Military deployments were recently extended to 15 months from 12 months. He said it was his hope to move as soon as possible back to 12-month deployments, with a year at home, and then eventually to 12-month terms with two years at home.
Gates was asked about a recent surge in violence and increased attacks on U.S. troops.
"The reason for the spike in violence is ... our troops and the Iraqi troops are going into areas where they haven't been for some time. They anticipated there would be a high level of combat," Gates said.
Asked about the prospects for leaving U.S. troops in Iraq at their current high levels, Gates said, "We'll just to have to wait and see the progress of these offensives."

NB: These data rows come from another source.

formula	symmetry	functional	remark	relative energy E_rel (reference: C2221 ordering) [meV atom⁻¹]
In₃PAs₂	C222	r2SCAN+rVV10	doubtful: it includes the strain energy of another functional's geometry	1.205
Q: What does HSE06 give for As₂O₃ (space group P4₂/n, #86)?
A: The calculated smallest valence-to-conduction band separation at the same k-point is 4.72 eV and the calculated SOC-corrected band gap is 4.69 eV.
When As2O3 (monoclinic, P21/c) is measured, the band gap is 4.0 eV. When As2O3 (phase not stated) is measured, the band gap is 4.0 eV.

Task: estimate the r2SCAN result for Ti₂CoRh (space group Fm3̄m, #225).
Answer: Im ε_inter at ħω = 0.5 eV 66, Im ε_inter at ħω = 0.75 eV 41, Im ε_inter at ħω = 1 eV 25, Im ε_inter at ħω = 1.25 eV 20, Im ε_inter at ħω = 1.5 eV 16 and Im ε_inter at ħω = 2 eV 22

AlCu (P4/mmm), neutral Cu vacancy, 32-atom cell
functional: r2SCAN
average outward movement of the atoms coordinating the defect site: -0.028 Å
maximum host-atom displacement Δr_max: 0.146 Å

MnCr2O4 (Fd-3m), neutral Mn vacancy, 28-atom cell
functional: PBE
average outward movement of the atoms coordinating the defect site: 0.124 Å
maximum host-atom displacement Δr_max: 0.125 Å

First-principles data

Q: What does PBEsol give for a film, in (100) orientation, of Mo1 Ta1 V1 (thickness t ≈ 8 Å (ordered-cell indices), Cr substitution at the outermost V sites)?
A: The mean NN distance is 2.576 Å, the thickness d from the bottommost to the topmost atom is 6.086 Å and the distance from a substituent to the closest unsubstituted atom of the slab is 2.552 Å.

Q: What does N12 give for a (10-10)-oriented surface of Pd1 Sn1 (space group P6_3/mmc) (10.6 Å slab)?
A: The vacuum work function is 4.02 eV.

Task: estimate the LDA result for C substituting for O in Y2BiO2 (space group I4/mmm) (1 in 10).
Answer: N(E) within ~0.4 eV of EF 0.309 states/eV per atom

Task: estimate the PBEsol result for the neutral Va(Pb) defect (next to 4 S and 2 Se) in ordered PbS0.75Se0.25 (space group P-1) (32-atom simulation cell).
Answer: calculated maximum bandgap in the neighbourhood of the Fermi energy 0.429 eV and calculated energy gap between occupied and unoccupied states 0.000 eV

Task: estimate the HSE06 result for the Pb(Bi) defect (site 3 of 3) in Bi1 O4 Te1 (space group P1) (1-in-8 replacement) (remark: doubtful: a hybrid seldom loses a moment, so this one has probably kept a false state from its start).
Answer: calculated maximum bandgap in the neighbourhood of the Fermi energy 2.445 eV, calculated energy gap between occupied and unoccupied states 0.000 eV, net magnetic moment of the simulation cell (spin only) 0.000 μB and maximum atom-resolved spin moment 0.000 μB

Task: estimate the PBEsol result for Nb2 Ru3 Y1 (space group P4/mmm) (remark: without LO-TO splitting).
Answer: highest-frequency Γ mode without LO–TO splitting 228 cm^-1

Task: estimate the r2SCAN result for the neutral Va(Y) defect in Al1 N2 Y1 (space group P-4m2) (relative to the pure elements, supercell of 32 atoms).
Answer: energy of formation 6.98 eV

Q: What does PBEsol+D3(BJ) give for the Cd(Bi) defect in cesium nonachlorodibismuthate (space group P321) (1-in-4 replacement) (remark: doubtful: it includes the strain energy of another functional's geometry)?
A: The substitutional energy is 1.40 eV.

Task: estimate the HSE06 result for the (10-10) surface of SrAgCu2Sb2 (space group P-3m1) (7.6 Å film).
Answer: calculated energy band gap 0.00 eV

Q: What does PBEsol give for Al4 Ba1 O7 (space group P6_3/m)?
A: The atomic volume is 11.6 Å³ per atom.

Q: What does PBEsol give for the Mn(Mg) defect in zincblende magnesium selenide (1-in-27 replacement)?
A: The calculated maximum bandgap in the neighbourhood of the Fermi energy is 1.929 eV and the calculated energy gap between occupied and unoccupied states is 1.929 eV.
Measurements on undoped MgSe (zincblende, F-43m) find a band gap of 4.0 eV.

Task: estimate the r2SCAN result for the Ti(Hf) defect in hafnium germanate (space group I4_1/a) (1-in-4 replacement).
Answer: lattice constant a 4.815 Å, length of lattice vector c 10.47 Å, average distance from the dopant site to its 8 nearest neighbors 2.129 Å and volumetric strain based on volume per atom -2.104 %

Pace: Offensive 'buys time'
Gen. Peter Pace, outgoing chairman of the Joint Chiefs of Staff, said the current U.S.-led offensive was "exactly what needs to be done." He said it "buys time for the Iraqi government. ...This is the right thing to do."
He noted that decisions would be made after reports on progress are made in September by Gen. David Petraeus, the top U.S. commander in Iraq, and Ryan Crocker, the U.S. ambassador there.
It was Pace's first exchange with reporters since the administration's surprise decision earlier this month to replace him.
Pace, whose current term ends Oct. 1, said he intended to remain on the job until then and would continue to "give my best military advice."
"I am chairman and I'm going to be chairman until midnight the 30th of September," he said, promising to "remain focused."
Bush nominated Navy Adm. Michael Mullen to succeed Pace. "He'll be as honored to serve as I have been," Pace said.
"We can expect that there is going to be tough fighting ahead. There is an expectation that this surge is going to result in more contact and more casualties," he said.
Political side lagging
Gates was asked about progress of President Bush's military buildup in getting Iraq to govern and defend itself.
He said he was satisfied with progress on "the military side, the security side" but that it would "take longer" for Iraq to meet its political and economic commitments, including a plan to share oil revenues and political reconciliation among Iraq's Sunnis, Shiites and Kurds.
Congress ordered a first report on progress in Iraq to be completed by July 15 and a second one by mid-September.
By then, Petraeus and Crocker will have made their own assessment on whether to maintain the U.S. troop build up or start reducing troop levels.
More than 3,540 American troops have died since the war began in 2003. On Thursday, the deaths of 14 American troops were announced, including five killed in a single roadside bombing in Baghdad.
Gates and Pace said the military was reaching out to groups who in the past have been attacking U.S. troops and even arming some of them.
"Trying to bring some level of peace to Iraq is trying to persuade some people who have been fighting to stop fighting," Gates said. "We are going to be talking to people who not long ago might have been shooting at us."
Pace acknowledged there was a risk involved in arming such groups. "But I think there's a greater risk of missed opportunities ... that we should seize on those opportunities," Pace said.